After a less than impressive 2009, ALB takes a preliminary look at what will be the salient M&A trends for 2010, and which firms are best positioned to take advantage of them
While M&A was largely restricted in the Asia-Pacific region last year to Chinese outbound deals, things are picking up for the region in 2010. Recent Ernst & Young research found that over a third of CEOs of US companies are either likely or highly likely to make acquisitions this year. Boston Consulting Group and McKinsey contend that one in five of Europe’s largest companies are also busily identifying possible acquisition targets across the globe, while other research firms cite similar findings.
In Asia, the outlook is as positive, if not more so, according to lawyers recently interviewed by ALB. “I’m optimistic about the prospects for increased M&A activity across Asia in the coming year, provided there are no seismic meltdowns on the scale of Lehmans,” said Robert Ashworth, Asia head of corporate at Freshfields. And Jonathan Stone, co-head of Skadden’s corporate practice in non-Japan Asia, shares Ashworth’s enthusiasm, saying the stability that seems to have washed over Asia’s financial markets towards the end of 2009 has placed companies in a good position to make M&A deals. “The markets picked up quite well in the second half of 2009 and from what we can see, a lot of companies have met their capital raising requirements and have strengthened their balance sheets,” he said. “There is enough stability around to suggest that deal flow will pick up. Some sovereign wealth funds took some difficult writedowns during the crisis,” he said. “Now they are starting to come back, slowly – but we see private equity coming back more quickly especially with the increased stability on equity markets plus the further availability of credit.”
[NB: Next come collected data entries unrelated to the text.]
DFT results

Task: estimate the r²SCAN+rVV10 result for FrH2I [Pmmn].
Answer: me*[100] 0.80 m₀, me*[001] 0.84 m₀ and electron effective mass me* along the b direction 0.85 m₀

Task: estimate the r2SCAN result for GaGeNi [R-3m].
Answer: Ni-3d N(EF) per eV per Ni atom 0.26, Ga-4s N(EF) per eV per Ga atom 0.058, Ga-4p N(EF) per eV per Ga atom 0.23, Ge-4s N(EF) per eV per Ge atom 0.054 and Ge-4p N(EF) per eV per Ge atom 0.29

Q: What does r2SCAN give for Ag3Ga5 [Imm2]?
A: The ρλ figure of merit along the worst transport axis is 14.8 ×10⁻¹⁶ Ω m².

Q: What does r2SCAN give for Sr2Ag3Zn4In [P-4m2]?
A: The bandwidth of hyperbolic dispersion is 0.00 eV and the ⟨ε2^inter⟩ (800–2500 nm) is 40.

Task: estimate the r2SCAN result for C6Cs2IrLiN6 [Fm-3m].
Answer: mean Bader charge on cesium atoms 0.93 e, mean Bader charge on lithium atoms 0.92 e, mean Bader charge on iridium atoms 1.09 e, mean Bader charge on carbon atoms 0.81 e and mean Bader charge on nitrogen atoms -1.45 e

Q: What does r²SCAN+rVV10 give for BaPd2Se4 [P21/m]?
A: The B0 is 46 GPa.

Q: What does r2SCAN give for SrCaNi10 [Pmmm]?
A: The size of the Ca NMR quadrupolar coupling CQ is 2.41 MHz and the highest NQR transition frequency for Ca is 0.517 MHz.

Task: estimate the r²SCAN+rVV10 result for Li2PbSe4Th [P2/m].
Answer: per-atom electron population of the occupied Se(4p) states 4.7 and centroid of the occupied Se 4p PDOS (E_VBM = 0) -2.26 eV

Task: estimate the r2SCAN result for Ge2InNi7 [I4/mmm].
Answer: interband ε2 at 0.5 eV 102, interband ε2 at 0.75 eV 59, interband ε2 at 1 eV 49, interband ε2 at 1.25 eV 35, interband ε2 at 1.5 eV 26 and interband ε2 at 2 eV 16

Task: estimate the r2SCAN result for AgNiS4 [P2/c].
Answer: Ag-4d N(EF) per eV per Ag atom 0.31, Ni-3d N(EF) per eV per Ni atom 1.17 and S-3p N(EF) per eV per S atom 0.63

Q: What does r²SCAN+rVV10 give for Bi2Pt2Sn [P21/m]?
A: The absorption cross section per particle volume (C_abs/V) for a small sphere immersed in water, 400 to 700 nm is 16 μm²/μm³ and the absorption cross section per particle volume (C_abs/V) for a small sphere immersed in water, 700 to 1350 nm is 4.6 μm²/μm³.

Task: estimate the r2SCAN result for PbTaTi2 [P4/mmm].
Answer: Ti-3d N(EF) per eV per Ti atom 0.80, Ta-5d N(EF) per eV per Ta atom 0.52, Pb-6s N(EF) per eV per Pb atom 0.010 and Pb-6p N(EF) per eV per Pb atom 0.19

Task: estimate the HSE06 result for Na2Co(AsO4)(CO3) [P21/m].
Answer: calculated smallest direct band-gap energy Eg,dir 4.11 eV and calculated band-gap energy (incl. SOC) 4.04 eV

Q: What does r2SCAN give for Al5CoMg [P4/mmm]?
A: The electronic DOS at the Fermi energy is 0.35 per eV per atom.

Q: What does r²SCAN+rVV10 give for PuRb2Te4Th [P2/m]?
A: The absolute local spin moment on Pu including SOC is 5.12 μ_B.

Task: estimate the r2SCAN result for AgIn3Mg3Pd2 [P-62m].
Answer: mean Mg Bader volume 6.5 Å^3, mean Pd Bader volume 27.7 Å^3, mean Ag Bader volume 23.4 Å^3 and mean In Bader volume 24.6 Å^3

Q: What does r2SCAN give for Cu2GeS2Te [Imm2]?
A: The centroid of the occupied Te 5s PDOS (E_VBM = 0) is -12.23 eV, the per-atom electron population of the occupied Te(5p) states is 4.3, the centroid of the occupied Te 5p PDOS (E_VBM = 0) is -3.89 eV, the per-atom electron population of the occupied S(3p) states is 4.8 and the centroid of the occupied S 3p PDOS (E_VBM = 0) is -4.53 eV.

Task: estimate the r2SCAN result for Co6Si2B [P-62m].
Answer: mean Co Bader volume 10.3 Å^3, mean Si Bader volume 10.7 Å^3 and mean B Bader volume 7.2 Å^3

Task: estimate the r2SCAN result for AlNi2ScY [Imm2].
Answer: bare conduction-electron plasma energy Ep 3.92 eV, minimum Drude plasma frequency over polarization directions 2.50 eV, energy of the lowest-lying plasmon 14.04 eV, quasi-static Q_LSPR (−ε1/ε2) at 633 nm 0.16, solar energy absorption of an opaque layer 40 % and luminous transmittance of a 10 nm thick film 28 %

Task: estimate the r2SCAN result for RhSe4Y5 [I4/mmm].
Answer: Y-4d N(EF) per eV per Y atom 0.67, Rh-4d N(EF) per eV per Rh atom 0.25 and Se-4p N(EF) per eV per Se atom 0.054

Task: estimate the r2SCAN result for CaCu4Si2 [I4/mcm].
Answer: wavelength of the dip in reflectivity 590 nm and R at the reflectance dip 40 %

Q: What does r2SCAN give for Pt2Zn2Zr [I4/mmm]?
A: The size of the Zn NMR quadrupolar coupling CQ is 9.84 MHz and the highest NQR transition frequency for Zn is 2.95 MHz.

Task: estimate the r²SCAN + spin-orbit coupling result for Br2Cl4Cs2Se [I4/mmm].
Answer: spin-orbit-induced spin splitting in the valence band 0.00 meV, valence-band spin-splitting constant 0.00 eV Å, spin-orbit-induced spin splitting in the conduction band 0.00 meV and spin-splitting coefficient αCB 0.00 eV Å

Q: What does r2SCAN give for Mg3Rh4Y [P4/mmm]?
A: The shear modulus μ is 58.9 GPa, the Young's modulus E is 152 GPa, the Poisson coefficient is 0.29, the density ρ is 7.42 g/cm^3, the B is 123 GPa and the universal elastic anisotropy index is 0.04.

Q: What does HSE06 give for Sr2CrO4 [P21/c]?
A: The calculated smallest direct band-gap energy Eg,dir is 3.69 eV.
Experimentally, Sr2CrO4 (I4/mmm) has a band gap of 0.3 eV (film, in-plane optical conductivity).

Task: estimate the HSE06 result for AlBaF6Na [Pna21].
Answer: calculated energy gap 9.48 eV

Q: What does r2SCAN give for NiPt5Sc4 [C2/m]?
A: The interband ε2 at 0.5 eV is 76, the interband ε2 at 0.75 eV is 47, the interband ε2 at 1 eV is 35, the interband ε2 at 1.25 eV is 28, the interband ε2 at 1.5 eV is 23 and the interband ε2 at 2 eV is 19.

Task: estimate the r²SCAN + spin-orbit coupling result for AlFeTa4 [P4/mcc].
Answer: magnetocrystalline anisotropy energy per unit volume -4.14 MJ/m³ and magneto-crystalline anisotropy energy E_MCA -2.6 meV per magnetic atom

Task: estimate the r2SCAN result for CuMn4S8 [F-43m].
Answer: interband ε2 at 0.5 eV 6.8, interband ε2 at 0.75 eV 9.8, interband ε2 at 1 eV 13, interband ε2 at 1.25 eV 14, interband ε2 at 1.5 eV 16 and interband ε2 at 2 eV 12

Q: What does r²SCAN+rVV10 give for Br4I2ThTl2 [C2/m]?
A: The ΔE_hull is 46 meV per atom, the atomisation energy per atom is 3.58 eV atom⁻¹, the density ρ is 5.89 g/cm^3 and the formation energy with SOC is -1.331 eV atom⁻¹.

Task: estimate the r²SCAN+rVV10 result for EuFI2 [P63/mmc].
Answer: density of states at the Fermi level with spin-orbit coupling 1.34 per eV per atom

Task: estimate the r²SCAN+rVV10 result for C10H14GeN6O4 [C2/c].
Answer: per-atom electron population of the occupied Ge(4s) states 0.8, centroid of the occupied Ge 4s PDOS (E_VBM = 0) -10.10 eV, per-atom electron population of the occupied Ge(4p) states 1.2, centroid of the occupied Ge 4p PDOS (E_VBM = 0) -7.39 eV, per-atom electron population of the occupied C(2p) states 2.7 and centroid of the occupied C 2p PDOS (E_VBM = 0) -4.67 eV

But while it is impossible to predict just how much 2010 will better 2009 for dealflows, or for that matter whether it will at all, one certainty is that dealmaking will be an entirely different proposition ths year to what it was.
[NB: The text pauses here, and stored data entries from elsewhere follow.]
Simulation summary

* NbMo3Se4Te4 (P3m1), iron dopant on a molybdenum site (next to 6 Te), 8.33% Fe: r²SCAN+rVV10 (remark: doubtful: the cells may differ in a second way, such as a distortion that only some of them made, so their differences needn't come from the stated change) cell spin magnetic moment 3.823 Bohr magnetons
* InGaAl4As6 (Cm), neutral arsenic vacancy (site 2 of 6), 36-atom cell: DFT (r2SCAN) cell spin magnetic moment 1 Bohr magnetons, max. atomic spin moment ms 0.114 Bohr magnetons
* CuGaCl2I2 (P1), neutral copper vacancy, 36-atom cell: hybrid DFT (HSE06) (remark: doubtful) cell spin magnetic moment 1 Bohr magnetons
* LiSc2RuO6 (P2_1/c), neutral oxygen vacancy (site 2 of 3), 40-atom cell: DFT (PBEsol) (remark: not the ground state) cell spin magnetic moment 10 Bohr magnetons, max. atomic spin moment ms 1.428 Bohr magnetons
* Fr3Cu3As2 (R-3m), germanium dopant on an arsenic site, 1 in 8: r²SCAN+D3(BJ)-ATM cell spin magnetic moment 1 Bohr magnetons, max. atomic spin moment ms 0.156 Bohr magnetons
* fergusonite-type YVO4, niobium dopant on an yttrium site, 1 in 4: GAM cell spin magnetic moment 1.997 Bohr magnetons, max. atomic spin moment ms 0.886 Bohr magnetons
* 3R-CuAlO2, iridium dopant on a copper site, 1 in 16: r²SCAN+rVV10 cell spin magnetic moment 2 Bohr magnetons, max. atomic spin moment ms 0.923 Bohr magnetons
* rocksalt PbS, molybdenum dopant on a lead site, 1 in 16: DFT (PBEsol) (remark: doubtful: the moment doesn't fit the electron count, so bands are partly filled on this k-mesh) cell spin magnetic moment 3.366 Bohr magnetons, max. atomic spin moment ms 1.849 Bohr magnetons
* Li-aegirine (LiFeSi2O6) (C2/c), manganese dopant on an iron site, 1 in 4: mBEEF (remark: not the ground state) cell spin magnetic moment 19 Bohr magnetons, max. atomic spin moment ms 4.192 Bohr magnetons
* KZnSb (P-6m2), indium dopant on a zinc site, 1 in 8: DFT (r2SCAN) (remark: doubtful: the moment doesn't fit the electron count, so bands are partly filled on this k-mesh) cell spin magnetic moment 0.667 Bohr magnetons, max. atomic spin moment ms 0.091 Bohr magnetons
* OsCd2C6N6 (P-31m), neutral nitrogen vacancy, 30-atom cell: DFT (r2SCAN) cell spin magnetic moment 1 Bohr magnetons, max. atomic spin moment ms 0.323 Bohr magnetons
* Zr3HfO8 (Pmm2), nitrogen dopant on an oxygen site (site 1 of 6), 6.25% N: MS2 cell spin magnetic moment 1 Bohr magnetons, max. atomic spin moment ms 0.535 Bohr magnetons
* SrHOI (P6_3mc), tellurium dopant on an iodine site, 1 in 8: DFT (r2SCAN) cell spin magnetic moment 1 Bohr magnetons, max. atomic spin moment ms 0.579 Bohr magnetons
* Ag2Ga2Se3Te (C2), antimony dopant on a selenium site (site 1 of 2), 1 in 12: hybrid DFT (HSE06) (remark: doubtful) cell spin magnetic moment 1 Bohr magnetons, max. atomic spin moment ms 0.256 Bohr magnetons
* Y2C3N6 (C2/m), selenium dopant on a nitrogen site (site 3 of 3), 1 in 18: DFT (PBEsol) cell spin magnetic moment 1 Bohr magnetons, max. atomic spin moment ms 0.117 Bohr magnetons
* SrWO4 (C2/c), silver dopant on a strontium site, 1 in 4: SCAN+rVV10 cell spin magnetic moment 1 Bohr magnetons, max. atomic spin moment ms 0.456 Bohr magnetons
* MnCo3Se4 (P-43m), neutral manganese vacancy, 32-atom cell: hybrid DFT (HSE06) (remark: doubtful) cell spin magnetic moment 13 Bohr magnetons, max. atomic spin moment ms 4.250 Bohr magnetons
* AlB5N6 (P3m1), silicon dopant on a boron site (site 3 of 5), 20% Si: DFT (r2SCAN) (remark: doubtful) cell spin magnetic moment 0.091 Bohr magnetons, max. atomic spin moment ms 0.016 Bohr magnetons
* zincblende GaSb (F-43m), zirconium dopant on a gallium site, 1 in 16: DFT (r2SCAN) cell spin magnetic moment 0.926 Bohr magnetons, max. atomic spin moment ms 0.512 Bohr magnetons
* Pb3O4 (Pbam), phosphorus dopant on an oxygen site (3-fold site), 1 in 16: DD-PBE0 (remark: doubtful) cell spin magnetic moment 0.500 Bohr magnetons, max. atomic spin moment ms 0.184 Bohr magnetons
* Y2ZnO4 (C2/m), gallium dopant on a zinc site, 1 in 4: r²SCAN+D3(BJ) cell spin magnetic moment 1 Bohr magnetons, max. atomic spin moment ms 0.076 Bohr magnetons
* wurtzite InN (P6_3mc), manganese dopant on an indium site, 1 in 18: hybrid DFT (HSE06) (remark: doubtful: the moment doesn't fit the electron count, so bands are partly filled on this k-mesh) cell spin magnetic moment 3.75 Bohr magnetons, max. atomic spin moment ms 3.598 Bohr magnetons
* MgZn5Te6 (P3m1), aluminum dopant on a zinc site (site 2 of 5), 1 in 15: DFT (PBEsol) (remark: doubtful) cell spin magnetic moment 0.067 Bohr magnetons, max. atomic spin moment ms 0.009 Bohr magnetons
* Ta2NbVO10 (Amm2), Ti substituting for Ta (site 1 of 2), 1 in 4: OFR2 cell spin magnetic moment 1 Bohr magnetons, max. atomic spin moment ms 0.109 Bohr magnetons
* Ag4CdGe2S7 (Cc), chlorine dopant on a sulfur site (site 6 of 7), 1 in 14: r²SCAN+rVV10 cell spin magnetic moment 1 Bohr magnetons, max. atomic spin moment ms 0.207 Bohr magnetons
* GaS (R-3m), ruthenium dopant on a gallium site, 1 in 14: r²SCANh cell spin magnetic moment 1 Bohr magnetons, max. atomic spin moment ms 0.701 Bohr magnetons
* Co3B2O6 kotoite, aluminum dopant on a cobalt site (site 1 of 2), 1 in 12: SOGGA11 (remark: not the ground state) cell spin magnetic moment 32 Bohr magnetons, max. atomic spin moment ms 2.613 Bohr magnetons
* In3Ga3AlSb7 (Cm), neutral interstitial hydrogen atom, 42-atom cell: r²SCAN+D3(BJ)-ATM (remark: doubtful) cell spin magnetic moment 0.500 Bohr magnetons, max. atomic spin moment ms 0.031 Bohr magnetons
* In5Al3As8 (Cm), neutral indium vacancy (site 2 of 5), 32-atom cell: mBEEF (remark: doubtful: the moment doesn't fit the electron count, so bands are partly filled on this k-mesh) cell spin magnetic moment 1.114 Bohr magnetons, max. atomic spin moment ms 0.321 Bohr magnetons
* NaH4AsO5 (P2_1/m), nitrogen dopant on an oxygen site (next to 1 As and 3 H), 5% N: DFT (PBEsol) cell spin magnetic moment 1 Bohr magnetons
* Ge3N4 (I4_1/amd), iron dopant on a germanium site (4-fold site), 1 in 12: DFT (r2SCAN) cell spin magnetic moment 4 Bohr magnetons, max. atomic spin moment ms 3.510 Bohr magnetons
* LiBr (P4_2/mnm), tellurium dopant on a bromine site, 1 in 16: DFT (LDA) cell spin magnetic moment 1 Bohr magnetons, max. atomic spin moment ms 0.347 Bohr magnetons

Outbound PRC deals to continue?
One of the most striking trends seen in Asian M&A throughout 2009 was the increase in outbound China deals, headlined by transactions such as Chinalco’s bid for a stake in Australia’s Rio Tinto, China Minmetal’s proposed acquisition of Oz Minerals, and China Nonferrous Metals’ partial offer for Lynas Corporation. These types of transactions were all about securing access to the natural resources required to keep the dragon economy firing for years to come. “Certainly outbound M&A from China has enjoyed its most notable couple of years,” says Freshfields’ Ashworth. “The focus of this activity is ... deals driven by the need for China to secure ongoing supplies of energy and raw materials.”
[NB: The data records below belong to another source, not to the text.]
formula, symmetry, system, theory, remark, result
breakup of surface-bound CCCCC into adsorbed CCCC and a C adatom on the ruthenium/silicon-terminated (110) face of RuSi with the CsCl crystal structure, -, -, harmonic transition-state theory on optB88-vdW//rev-vdW-DF2, the same calculation in rev-vdW-DF2 missed its lab check on barriers, log10 of the forward rate constant in s⁻¹ (200 °C) -6.3; log10 of the forward rate constant in s⁻¹ (300 °C) -3.1; log10 of the forward rate constant in s⁻¹ (400 °C) -0.8
"In-Ga-Zn oxide (amorphous, 2:1:1 metal atomic ratio)", -, "Zn atom (bonded to 4 O; 2.62 Å from the defect) at interstitial H (charge -1; as a hydroxyl; nearest metals In at 2.4 Å, In at 2.6 Å, Zn at 2.6 Å, In at 2.6 Å and In at 3.3 Å)", HSE06 on r2SCAN geometries, "such values missed their lab check; a learned potential made the glass; it may ionize in a larger cell; metals trap two of the electrons, and in HSE06 such forms are almost never as stable as charge +1; the sign means little, as η is near 1", quadrupole coupling C_Q of ⁶⁷Zn -17.3 MHz
Si, -, "Al_{Si}–Fe_{i} complex, charge 0, spin 3/2, about Cs symmetry, nucleus: Al with 4 Si at 2.38 to 2.49 Å and 1 Fe at 2.46 Å, part of the defect, 2.46 Å from the atom with the most spin", r2SCAN on HSE06 geometries, the isotropic part lacks core polarization, isotropic ²⁷Al hyperfine coupling a -0.28 MHz; axial ²⁷Al hyperfine coupling b (A∥ = a + 2b) -1.36 MHz
gaseous SbH2(SiMe3)⁺, -, "doublet, cation of: dihydrido(trimethylsilyl)antimony", ωB97X-D3(BJ), -, zero-point energy 3.409 eV
unsupported 4-cation-layer Hf0.5Zr0.5O2 (001) slab cleaved from the monoclinic P21/c phase, -, "hafnium and zirconium occupying alternate planes, 2 H2O added to each face of the 27 Å² cell", r2SCAN+rVV10, not checked against measurements; sensitive to the arrangement of H; the k-mesh can miss a band edge, ionisation energy (face with the higher vacuum level) 6.55 eV; ionisation energy (face with the lower vacuum level) 6.37 eV; electron affinity (face with the higher vacuum level) 2.09 eV; electron affinity (face with the lower vacuum level) 1.91 eV; theoretical band gap (counting any surface states) 4.46 eV
amorphous SiO2 with a surface OH density of 4.1 nm⁻², -, "band of the O-H stretch of OH bonded to Si (2 modes per cell) at the reacting site before the step O-H* + SiH2I2 → O-SiH2I* + HI, A_cell = 1.5 nm²", DFT (PBEsol), "one small patch, and a learned potential made the glass", mean length of the stretching bonds 0.970 Å
beta-Ga2O3, C2/m, "Cl_{O}, charge state +1, at the O site coordinated by 3 Ga at 1.84–1.94 Å", DFT (r2SCAN), such values missed their lab check, "initial-state O 1s binding-energy shift from the perfect crystal (one atom 3.1 Å from the defect's centre, the higher in value of 2 sorts there) 0.50 eV"
a-HfO2 (6.7 OH/nm²), -, "C atom (bonded to 2 H, O and C; one of 4 alike) of intact adsorbed Si(OEt)4, surface concentration Γ = 0.84 nm⁻²", r2SCAN ΔSCF on r2SCAN+rVV10 geometries, "not checked against measurements; one small patch, and a learned potential made the glass; a bond of the surface opens", "core-level C 1s binding-energy shift (relative to C bonded to 2 H, O and C in gaseous Si(OEt)4) -0.87 eV; initial-state part of the C 1s shift (relative to C bonded to 2 H, O and C in gaseous Si(OEt)4) 0.29 eV; final-state (screening) part of the C 1s shift (relative to C bonded to 2 H, O and C in gaseous Si(OEt)4) -1.16 eV"
c-In2O3, -, "Ag_{In}, 1×10²⁰ cm⁻³ of neutral defects at In(C2) sites, BTE-RTA at 300 K", r2SCAN + T-matrix and Boltzmann transport, this method missed its lab check; the change in the bonds probably reaches beyond the atoms calculated, phonon frequency (below which 50% of the heat is carried) 1.5 THz; phonon mean free path (below which 50% of the heat is carried) 120 nm
a-Al2O3 (7.2 OH/nm²), -, "reaction O-H* + MoO2Cl2 → O-MoO2Cl* + HCl at a full inhibitor layer of ethanol (bound by EtOH + OH* → C2H5O* + H2O; 5.4 per nm²), less one molecule per cell,, lateral cell area 1.11 nm², under 10 Pa of gas", transition-state theory on optB88-vdW//r2SCAN+rVV10, not checked against measurements; one patch of a glass that a learned potential made; the slab has a lower form; with estimated vibrations, log10 of the rate constant of the reaction from the adsorbed state in s⁻¹ (400 °C) 8.3
"loss of one H atom from adsorbed SiH2F to the Rh(211) surface, leaving SiHF* and H*", -, -, optB88-vdW//rev-vdW-DF2, the same calculation in rev-vdW-DF2 missed its lab check; a bond is so stretched that an adsorbate may be little more than its pieces, activation barrier from the adsorbed reactant 0.00 eV
the gas-phase dissociative electron attachment e⁻ + W(C6H6)2 → W(C6H6)⁻ + C6H6, -, -, B2GP-PLYP-D3(BJ)//ωB97X-D3(BJ), not checked against measurements; a ground state's spin is unsure, thermochemical threshold energy at 0 K 3.47 eV
CH3I adsorbed on Si-terminated tetragonal MoSi2(112), -, -, rev-vdW-DF2, this method missed its lab check, "adsorption energy (negative if bound) -0.53 eV; formation energy (against CH4(g), HI(g) and H2(g)) 0.13 eV"
"cyclo[CH2CH2CH2CH2CH2CH2CHCH]/IrSi(011), Si-terminated (axes b < a < c)", -, -, r2SCAN+rVV10//rev-vdW-DF2, the same calculation in rev-vdW-DF2 missed its lab check, adsorption energy (negative if bound) -1.71 eV; formation energy (against CH4(g) and H2(g)) 6.02 eV
Ti2N, P42/mnm, "Au impurity, chemical-potential range limited by precipitation of the pure elements or by vacancies forming spontaneously, without other compounds as competing phases", RPBE on r2SCAN geometries, not checked against measurements, "equilibrium activation energy of diffusion as an interstitial, from its most stable site (Ti-rich) 1.51 eV; equilibrium activation energy of diffusion as an interstitial, from its most stable site (N-rich) 3.27 eV"
NbP, I41md, "freestanding 1.17 nm thick membrane with (100) surface orientation, made, thickness 7 ML, temperature 300 K, current direction [010]", PBEsol + non-self-consistent spin-orbit coupling on rescaled r2SCAN geometries, not checked against measurements; functionals differ widely on its moments; very sensitive to the Fermi level, ballistic conductance per width (Fermi level shifted by -0.2 eV) 5.75 G₀/nm; ballistic conductance per width (Fermi level shifted by -0.1 eV) 5.04 G₀/nm; ballistic conductance per width (Fermi level shifted by +0.1 eV) 4.62 G₀/nm; ballistic conductance per width (Fermi level shifted by +0.2 eV) 4.12 G₀/nm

But while each of the deals above indicate China’s thirst for natural resources and its interest in resource-rich countries, scrutiny shows that they each have something else in common. Each deal fell through, which has led a number of commentators to question if Chinese resource-driven outbound M&A will continue to be as prominent in 2010. Even if these sorts of deals do dry up, Ashworth says that the M&A landscape in Asia’s largest economy is diverse enough to guarantee lawyers across the region busy times for this year. “The other driver [of outbound M&A from China] has been the ability to acquire well-known brands at recession-impacted prices,” Ashworth said. “This has brought about several actual – and prospective – deals in Europe and the West generally.”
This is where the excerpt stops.